In Romania, 1 December is celebrated as a national holiday. It is referred to as ‘Great Union Day’ there, as in 1918, it was on that day that the Great National Assembly of Gyulaférvár (Alba Iulia) declared the accession of Transylvania, the Bánság (Banat), Partium, and Máramaros (Maramureș), that had been part of the Kingdom of Hungary until that point, to the Romanian Kingdom (other regions, which were never part of Hungary, joined as well).
The Hungarian-language version of Euronews, a Brussels-based news site, decided to report on the occasion in an article with the headline ‘Romania Reunited 105 Years Ago’.
That is historically wrong and offensive to Hungarians.
The word ‘reunification’ suggests that these parts were once part of Romania, and are culturally and historically Romanian, which, evidently, is not the case. Even the Romanians themselves do not call their holiday ‘Great Reunification Day,’ just Great Union Day, to celebrate the new union that formed the new Romanian Kingdom.

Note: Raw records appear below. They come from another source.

| Compound | Space group | Case | Functional | Band gap of the bands used, in HSE06 with spin-orbit coupling [eV] |
|---|---|---|---|---|
| Cu2O3 | Fdd2 | temperature: 900, bands: hse06, carriers: electrons, doping: 19 | r2SCAN's bands fitted to HSE06's (with spin-orbit coupling) | 1.52 |
| rhombohedral BaSnGeSbAs | R3m | - | r2SCAN's bands fitted to HSE06's (with spin-orbit coupling) | 0.06 |
| tetragonal magnesium mercury tin phosphide (MgHgSn₂P₄) | I-4 | - | r2SCAN's bands fitted to HSE06's (with spin-orbit coupling) | 1.33 |
| cubic Li-Lu-Sn compound LiLuSn | F-43m | temperature: 300, bands: hse06, carriers: holes, doping: 19 | r2SCAN's bands fitted to HSE06's (with spin-orbit coupling) | 1.07 |
| CuSbTe2 | P3m1 | - | r2SCAN's bands fitted to HSE06's (with spin-orbit coupling) | 0.34 |
| BaMg2Sb2 | P-3m1 | temperature: 300, bands: hse06, carriers: electrons, doping: 19 | r2SCAN's bands fitted to HSE06's (with spin-orbit coupling) | 1.15 |
| Rb2Na2Sn2Sb2BrCl | P-3m1 | - | r2SCAN's bands fitted to HSE06's (with spin-orbit coupling) | 1.47 |
| Ca3Bi2Te6 | R-3m | - | r2SCAN's bands fitted to HSE06's (with spin-orbit coupling) | 0.27 |
| CuAu3Ga2Al2Te8 | P-4 | temperature: 900, bands: hse06, carriers: holes, doping: 19 | r2SCAN's bands fitted to HSE06's (with spin-orbit coupling) | 0.76 |
| tetragonal Ag₂AuGe₅P₆ | I-42m | temperature: 900, bands: hse06, carriers: electrons, doping: 19 | r2SCAN's bands fitted to HSE06's (with spin-orbit coupling) | 0.83 |
| Li5SrMgBi3 | R3m | temperature: 600, bands: hse06, carriers: electrons, doping: 19 | r2SCAN's bands fitted to HSE06's (with spin-orbit coupling) | 0.32 |
| hexagonal beryllium telluride (BeTe) | P6₃mc | - | r2SCAN's bands fitted to HSE06's (with spin-orbit coupling) | 2.58 |
| tetragonal ruthenium tetraphosphide (RuP₄) | P4₁2₁2 | temperature: 600, bands: hse06, carriers: holes, doping: 19 | r2SCAN's bands fitted to HSE06's (with spin-orbit coupling) | 1.51 |
| Al2BiAs | I-42d | - | r2SCAN's bands fitted to HSE06's (with spin-orbit coupling) | 1.14 |
| tetragonal tritin tetraoxide (Sn₃O₄) | P4₂/mbc | temperature: 900, bands: hse06, carriers: holes, doping: 19 | r2SCAN's bands fitted to HSE06's (with spin-orbit coupling) | 2.35 |
| monoclinic BaLaThCu₃Sb₄ | Cc | temperature: 300, bands: hse06, carriers: holes, doping: 19 | r2SCAN's bands fitted to HSE06's (with spin-orbit coupling) | 0.49 |
| orthorhombic tin monotelluride (SnTe) | Pnma | temperature: 300, bands: hse06, carriers: holes, doping: 19 | r2SCAN's bands fitted to HSE06's (with spin-orbit coupling) | 0.37 |
| orthorhombic mercury zinc selenide (HgZnSe₂) | Pna2₁ | temperature: 900, bands: hse06, carriers: electrons, doping: 19 | r2SCAN's bands fitted to HSE06's (with spin-orbit coupling) | 0.93 |
| tetragonal Cu₂BeSiSe₄ | I-42m | - | r2SCAN's bands fitted to HSE06's (with spin-orbit coupling) | 1.63 |
| monoclinic Cd₂Si₂AsP₃ | C2 | - | r2SCAN's bands fitted to HSE06's (with spin-orbit coupling) | 1.90 |
| AuAlTe2 | I-42d | temperature: 600, bands: hse06, carriers: electrons, doping: 19 | r2SCAN's bands fitted to HSE06's (with spin-orbit coupling) | 1.05 |
| monoclinic silver bismuth sulfide (AgBi₅S₈) | C2/m | temperature: 600, bands: hse06, carriers: holes, doping: 19 | r2SCAN's bands fitted to HSE06's (with spin-orbit coupling) | 0.36 |
| orthorhombic sodium gold phosphide (Na₂AuP) | Cmcm | temperature: 600, bands: hse06, carriers: electrons, doping: 19 | r2SCAN's bands fitted to HSE06's (with spin-orbit coupling) | 0.67 |
| tetragonal silver mercury aluminum telluride (AgHg₂AlTe₄) | I-42m | temperature: 600, bands: hse06, carriers: holes, doping: 19 | r2SCAN's bands fitted to HSE06's (with spin-orbit coupling) | 0.73 |
| CsInSb4 | Pnma | temperature: 600, bands: hse06, carriers: electrons, doping: 19 | r2SCAN's bands fitted to HSE06's (with spin-orbit coupling) | 0.60 |
| orthorhombic cadmium zinc antimonide (CdZnSb₂) | Pca2₁ | temperature: 600, bands: hse06, carriers: electrons, doping: 19 | r2SCAN's bands fitted to HSE06's (with spin-orbit coupling) | 0.57 |
| monoclinic cesium bismuth antimonide (CsBiSb) | C2/m | temperature: 600, bands: hse06, carriers: holes, doping: 19 | r2SCAN's bands fitted to HSE06's (with spin-orbit coupling) | 0.41 |
| Ge3Ir2Te3 | R-3 | temperature: 300, bands: hse06, carriers: holes, doping: 19 | r2SCAN's bands fitted to HSE06's (with spin-orbit coupling) | 0.90 |
| orthorhombic Sc₃Hf₂Pt₂Au₃Sn₅ | Imm2 | temperature: 300, bands: hse06, carriers: holes, doping: 19 | r2SCAN's bands fitted to HSE06's (with spin-orbit coupling) | 0.53 |
| chalcopyrite silver gallium ditelluride | - | temperature: 600, bands: hse06, carriers: holes, doping: 19 | r2SCAN's bands fitted to HSE06's (with spin-orbit coupling) | 1.06 |
| tetragonal Zn₂GeTe₄ | I-4 | temperature: 600, bands: hse06, carriers: electrons, doping: 19 | r2SCAN's bands fitted to HSE06's (with spin-orbit coupling) | 0.70 |
| monoclinic SnGeSe₂ | Cm | temperature: 900, bands: hse06, carriers: holes, doping: 19 | r2SCAN's bands fitted to HSE06's (with spin-orbit coupling) | 0.45 |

Since then, Euronews has changed the headline to read ‘Celebration on One Side, National Tragedy on the Other: Transylvania Was Annexed by Romania 105 Years Ago’. However, the original title has already been cached by the Google search engine, so a simple Google search will reveal the original title.
Also, the online version of the Hungarian political magazine Mandiner has also caught the error, and reported on it in an article of their own.

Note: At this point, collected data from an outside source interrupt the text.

Calculated properties

Q: What does DFT (r2SCAN) give for a neutral Te-on-Se antisite in Pb6S3Se2Te in P-3m1 (36-atom cell)?
A: The calculated largest E_g near the Fermi energy is 0.624 eV and the calculated E_LUMO − E_HOMO is 0.624 eV.

Q: What does SCAN give for neutral interstitial Si in O₈SiTi₃ in Pm (24 atoms/cell)?
A: The calculated largest E_g near the Fermi energy is 1.800 eV and the calculated E_LUMO − E_HOMO is 0.636 eV.

Q: What does hybrid DFT (HSE06) give for Br₂Cl₅Cs₈Se in P2/m (far configuration)?
A: The calculated largest E_g near the Fermi energy is 2.669 eV, the calculated E_LUMO − E_HOMO is 1.589 eV, the M_tot per cell is 2 μB, the largest single-site spin moment (m_max) is 0.876 μB and the pair interaction energy (negative = attractive) is -0.001 eV.

Q: What does DD-RSH-CAM give for aluminum orthovanadate in F4̄3m?
A: The calculated largest E_g near the Fermi energy is 8.055 eV and the calculated E_LUMO − E_HOMO is 8.055 eV.

Task: estimate the HISS result for P replacing Sb in FrMnSb in P4/nmm (1 in every 8 substituted).
Answer: calculated largest E_g near the Fermi energy 1.417 eV, calculated E_LUMO − E_HOMO 1.417 eV, M_tot per cell 0.000 μB and largest single-site spin moment (m_max) 4.686 μB

Experiment gives undoped ZnS (4H, P63mc) a band gap of 3.85 eV.
Q: What does r²SCAN+D3(BJ) give for C replacing Zn (site 2 of 2) in 4H-zinc(II) sulfide (1 in every 16 substituted)?
A: The calculated largest E_g near the Fermi energy is 1.325 eV and the calculated E_LUMO − E_HOMO is 1.325 eV.

Q: What does DFT (r2SCAN) give for SrGeN2 in P21/c?
A: The calculated largest E_g near the Fermi energy is 3.203 eV and the calculated E_LUMO − E_HOMO is 3.203 eV.

Task: estimate the DD-PBE0 result for RaMn2O3 in C2/m.
Answer: calculated largest E_g near the Fermi energy 2.212 eV, calculated E_LUMO − E_HOMO 2.212 eV and largest single-site spin moment (m_max) 4.171 μB

Q: What does hybrid DFT (HSE06) give for GaInPSb in I2₁2₁2₁?
A: The calculated largest E_g near the Fermi energy is 1.003 eV and the calculated E_LUMO − E_HOMO is 1.003 eV.

Task: estimate the HLE16 result for Ta replacing Sc in C₃Sc₄ in I4̄3d (1 in every 16 substituted).
Answer: calculated largest E_g near the Fermi energy 0.362 eV and calculated E_LUMO − E_HOMO 0.000 eV

Q: What does hybrid DFT (HSE06) give for a neutral Ca vacancy (site 2 of 2) in Ca₄H₁₄Mg₃ in P31m (63 atoms/cell)?
A: The calculated largest E_g near the Fermi energy is 3.911 eV and the calculated E_LUMO − E_HOMO is 0.000 eV.

Task: estimate the hybrid DFT (HSE06) result for P substituting for Se (site 2 of 2) in Cd2Zn2SSe3 in Amm2 (1 in 12).
Answer: calculated largest E_g near the Fermi energy 1.630 eV and calculated E_LUMO − E_HOMO 0.000 eV

Task: estimate the DFT-PBEsol result for GaO₄ScZn in R3m.
Answer: calculated largest E_g near the Fermi energy 2.351 eV and calculated E_LUMO − E_HOMO 2.351 eV

Q: What does hybrid DFT (HSE06) give for In replacing Mo (site 3 of 3) in a sheet of Mo₃ReS₁₀Ta (1 in every 6 substituted) (remark: doubtful: a hybrid seldom loses a moment, so this one has probably kept a false state from its start)?
A: The calculated largest E_g near the Fermi energy is 0.366 eV, the calculated E_LUMO − E_HOMO is 0.000 eV, the M_tot per cell is 0.000 μB and the largest single-site spin moment (m_max) is 0.379 μB.

In experiments on undoped CrCl3 (R-3), the optical gap is 1.76 eV (single crystal, low-temperature absorbance).
Task: estimate the hybrid DFT (HSE06) result for Pt replacing Cr in rhombohedral chromium trichloride (1 in every 8 substituted) (remark: doubtful: the cells may be in different spin or electronic states, so their differences needn't come from the stated change).
Answer: calculated largest E_g near the Fermi energy 1.737 eV, calculated E_LUMO − E_HOMO 1.356 eV and M_tot per cell 20 μB

Task: estimate the r²SCANh result for In3BAs2Sb2 in P1.
Answer: calculated largest E_g near the Fermi energy 0.331 eV and calculated E_LUMO − E_HOMO 0.331 eV

Task: estimate the hybrid DFT (HSE06) result for a neutral Cs vacancy in Cs₂H₂Pd in Pnnm (30 atoms/cell).
Answer: calculated largest E_g near the Fermi energy 2.566 eV and calculated E_LUMO − E_HOMO 0.000 eV

Q: What does rSCAN give for neutral interstitial H in BrCs₃H₂ in P3̄m1 (24 atoms/cell)?
A: The calculated largest E_g near the Fermi energy is 2.153 eV and the calculated E_LUMO − E_HOMO is 0.862 eV.

Q: What does PBE0 give for a neutral Si vacancy in β-silylpotassium (40 atoms/cell)?
A: The calculated largest E_g near the Fermi energy is 3.086 eV and the calculated E_LUMO − E_HOMO is 3.086 eV.

Task: estimate the hybrid DFT (HSE06) result for a neutral Se vacancy (site 1 of 3) in Pb8S3Se3Te2 in Pm (32-atom cell) (remark: doubtful: the cells may differ in a second way, such as a distortion that only some of them made, so their differences needn't come from the stated change).
Answer: calculated largest E_g near the Fermi energy 0.310 eV and calculated E_LUMO − E_HOMO 0.310 eV

Q: What does HSE06+D3(BJ) give for a neutral Ga vacancy (site 2 of 5) in Ga₅InSSe₅ in Cm (36 atoms/cell)?
A: The calculated largest E_g near the Fermi energy is 1.540 eV and the calculated E_LUMO − E_HOMO is 0.000 eV.

Task: estimate the hybrid DFT (HSE06) result for P substituting for Se (site 1 of 3) in MgHg4Se5 in F222 (1 in 15).
Answer: calculated largest E_g near the Fermi energy 0.341 eV and calculated E_LUMO − E_HOMO 0.000 eV

Task: estimate the vdW-DF-cx result for Al₂CuGa₃O₈ in Imm2.
Answer: calculated largest E_g near the Fermi energy 0.366 eV and calculated E_LUMO − E_HOMO 0.046 eV

Q: What does hybrid DFT (HSE06) give for a neutral As-on-Mn antisite in AsH₂MnO₅ in C2/c (36 atoms/cell) (remark: not the ground state)?
A: The calculated largest E_g near the Fermi energy is 2.377 eV, the calculated E_LUMO − E_HOMO is 2.377 eV, the M_tot per cell is 12 μB and the largest single-site spin moment (m_max) is 3.473 μB.

Experiment gives Ga0.25Al0.75N (alloy, P63mc) a band gap of 5.2 eV (film, doped, 295 K, photoluminescence).
Task: estimate the DFT (r2SCAN) result for a neutral Al-on-Ga antisite in ordered Ga₀.₂₅Al₀.₇₅N in I4̄2m (40 atoms/cell).
Answer: calculated largest E_g near the Fermi energy 3.956 eV and calculated E_LUMO − E_HOMO 3.956 eV

Q: What does HISS give for S replacing O in AcHO in R3̄m (1 in every 8 substituted)?
A: The calculated largest E_g near the Fermi energy is 4.341 eV and the calculated E_LUMO − E_HOMO is 4.341 eV.

Task: estimate the B3PW91 result for a neutral Te-on-Sn antisite (site 3 of 3) in CdPb₃Sn₃Te₇ in P1 (28 atoms/cell).
Answer: calculated largest E_g near the Fermi energy 0.978 eV and calculated E_LUMO − E_HOMO 0.978 eV

When AsS3Sb (amorphous) is measured, the optical gap is 1.87 eV (film, 298 K, indirect allowed Tauc fit, after 532 nm laser illumination, optical transmission).
Task: estimate the HSE06+D3(BJ) result for AsS₃Sb in Pnma.
Answer: calculated largest E_g near the Fermi energy 1.659 eV and calculated E_LUMO − E_HOMO 1.659 eV

Q: What does hybrid DFT (HSE06) give for a neutral Hf-on-Na antisite (site 1 of 2) in GeHfNa₂Se₄ in P2/m (32 atoms/cell)?
A: The calculated largest E_g near the Fermi energy is 1.218 eV and the calculated E_LUMO − E_HOMO is 0.000 eV.

Q: What does hybrid DFT (HSE06) give for a neutral Cl vacancy in Cs2HfF4Cl2 in C2/m (36-atom cell)?
A: The calculated largest E_g near the Fermi energy is 4.576 eV, the calculated E_LUMO − E_HOMO is 1.713 eV and the M_tot per cell is 1 μB.

Q: What does DFT-PBEsol give for a neutral S vacancy (next to 2 La, 1 Na and 3 Sr) in NaSr2LaS4 in P2/m (32-atom cell)?
A: The calculated largest E_g near the Fermi energy is 1.452 eV and the calculated E_LUMO − E_HOMO is 0.000 eV.

Q: What does evGW0@r²SCAN give for Ba replacing Ca in CaMgO₈Sc₄ in R3m (1 in every 4 substituted)?
A: The calculated largest E_g near the Fermi energy is 6.112 eV and the calculated E_LUMO − E_HOMO is 6.112 eV.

The end of World War I saw the break-up of the Austro-Hungarian Empire. The subsequent Treaty of Trianon awarded Transylvania to the Kingdom of Romania. About two thirds of Hungary’s territories were taken away. Therefore, 4 June, the day the treaty was signed, is commemorated as a National Day of Mourning in Hungary to this day. Ethnic Hungarians, in several locations still being the majority population, were subjugated to forced assimilation by their new governments, as well as ethnic harassment from the nationalist factions of their new countries.

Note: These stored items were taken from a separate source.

Simulation summary

monoclinic Hf5ZrN5 (C2/m) by r²SCANh → magnetic moment 0.0 μB per atom
La2Sn2O7 (Fd-3m) by HSE06 → magnetic moment 0.0 μB per atom
orthorhombic La3SbSe2 (Immm) by r2SCAN → formation energy -2.0 eV per atom
rhombohedral yttrium oxyfluoride (R-3m) by HSE06 → calculated band gap 6.6 eV; vs measured: band gap = 7.2 eV (powder)
CuAu-ordered GaAlAs2 (P-4m2) by DD-RSH-CAM with spin-orbit coupling → calculated band gap 1.9 eV
(001)-oriented orthorhombic AgIn surface (Pnma) by RPBE → work function 3.8 eV
(111)-oriented cubic Zr4Pt2N surface (Fd-3m) by the study of adsorption in HSE06 (starting from r²SCAN's structures) → adsorption energy of H by HSE06 -1.126 eV
monoclinic K2HfI6 (C2/m) by HSE06 → calculated least direct gap 3.13 eV, calculated band gap with spin-orbit coupling 2.79 eV
cubic La12Ni6Cd (Im-3) by r2SCAN → elongation of the equilibrium shape 1, flatness of the equilibrium shape 1, mean surface energy of the equilibrium shape 0.88 J/m², formation energy of a 5 nm particle -0.068 eV per atom, sphericity of the equilibrium shape 0.98, share of the equilibrium shape on {100} 9.1 %
Cu3Si (P63/mmc), (0001) surface by r2SCAN (remark: on (0001), C next to Cu, O to Si) → barrier to splitting gaseous CO2 in r2SCAN 1.156 eV
ScB12 (Fm-3m) by r2SCAN (remark: with most of the surface rearranged) → elongation of the equilibrium shape 1, flatness of the equilibrium shape 1, mean surface energy of the equilibrium shape 2.64 J/m², formation energy of a 5 nm particle -0.067 eV per atom, sphericity of the equilibrium shape 0.97
monoclinic CsHgTe (C2/m) by HSE06 → calculated band gap 2.0 eV
orthorhombic GdNi2Ga (Pmma) by r²SCAN+rVV10 → volume 16 Å³ per atom
monoclinic Ca2Ni3O8 (C2/m) by r²SCAN+U → elongation of the equilibrium shape 1.26, flatness of the equilibrium shape 1.17, share of the equilibrium shape on its main form of face 46 %, mean surface energy of the equilibrium shape 1.31 J/m², formation energy of a 5 nm particle -1.470 eV per atom, sphericity of the equilibrium shape 0.902
(0001)-oriented rhombohedral TlCu3Se3 surface (R-3) by r2SCAN → work function 3.9 eV
triclinic ordered Ge0.3125Si0.6875 (P1) by r2SCAN → formation energy 0.0 eV per atom
(110)-oriented β-silver gallium oxide surface by r2SCAN → surface energy 0.9 J/m²
Y2Zr2N3 (C2/m), (31-1) surface by r2SCAN (remark: on (31−1), O next to Y and Zr, H to N, Y and Zr) → barrier to splitting adsorbed H2O in r2SCAN 0.11 eV
orthorhombic SrGa2B2O7 (Cmcm) by HSE06 → calculated least direct gap 6.11 eV
(10-11)-oriented rhombohedral Mg2Ir3Si surface (R-3m) by r2SCAN → work function 3.6 eV
tetragonal CoAl5 (I4/mcm), carbon interstitial defect (C_i) by r2SCAN → binding energy of one added C atom -0.78 eV, volume that one added C atom takes up 3.5 Å³, change of the cell's net moment with one C atom added 0.00 μB
rhombohedral ordered ZnTe0.5Se0.5 (R3m), lithium atom occupying a zinc lattice site (Li_Zn) by the study of a defect (r²SCAN+rVV10, against HSE06's band edges) → defect's formation energy in mid-gap, under the growth that favours it -0.17 eV
monoclinic Ca2Zr3O8 (C2/m) by DD-r²SCANH with spin-orbit coupling → calculated band gap 6.7 eV
orthorhombic YMgCo2Ni2 (Imm2) by r2SCAN → density 6.74 g/cm³, energy above competing phases 26 meV/atom, cohesive energy 4.27 eV/atom, states at Fermi level 0.42 per eV per atom
hexagonal KCdSb (P6_3/mmc) by r²SCAN+rVV10 → density 4.53 g/cm³, energy above competing phases 28 meV/atom, cohesive energy 2.17 eV/atom
cubic Sc4Ge3 (I-43d), face: (1 0 0) by r²SCAN+rVV10, with faces that a learned potential relaxed and DFT didn't → formation energy of a 5 nm particle, from slabs that a learned potential relaxed and DFT didn't -0.698 eV per atom
monoclinic BiHg4Se2Cl5 (P2_1/c) by HSE06 → calculated least direct gap 3.14 eV, calculated band gap with spin-orbit coupling 2.52 eV; vs measured: band gap = 2.53 eV (powder, diffuse reflectance)
hexagonal ZnSc4N3 (P6_3/mmc) by r2SCAN → magnetic moment 0.0 μB per atom
Mg4TeSe3 (Pmn21) by r2SCAN → magnetic moment 0.0 μB per atom
orthorhombic BaMg2O3 (Cmc2_1) by r2SCAN → formation energy -2.8 eV per atom
SrSbO3 (P21/c) by HSE06 → magnetic moment 0.0 μB per atom
La2Mo2O9 (P1), (100) surface by r2SCAN → surface energy 0.6 J/m²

The Trianon tragedy is one of the few issues where there tends to be a universal consensus across the political spectrum. Even the leftist-liberal politicians and voters of Hungary recognize the grave injustice the country had to endure. For example, Gergely Karácsony, the liberal Mayor of Budapest, ordered public transportation to stop for one minute in the city on 4 June 2020, the 100th anniversary of the treaty.
That is why
it is odd that the staff at Euronews writing in Hungarian, presumably native Hungarians, would be so blind to the offensive connotations of the headline they put out.
The article itself did not read as Romanian nationalist propaganda—it simply described the way Romania celebrated its national holiday, and what ceremonial gestures President Klaus Iohannis of Romania did to commemorate the occasion. However, the way it was written displayed total ignorance of the historical context and grave tactlessness when covering a sensitive topic.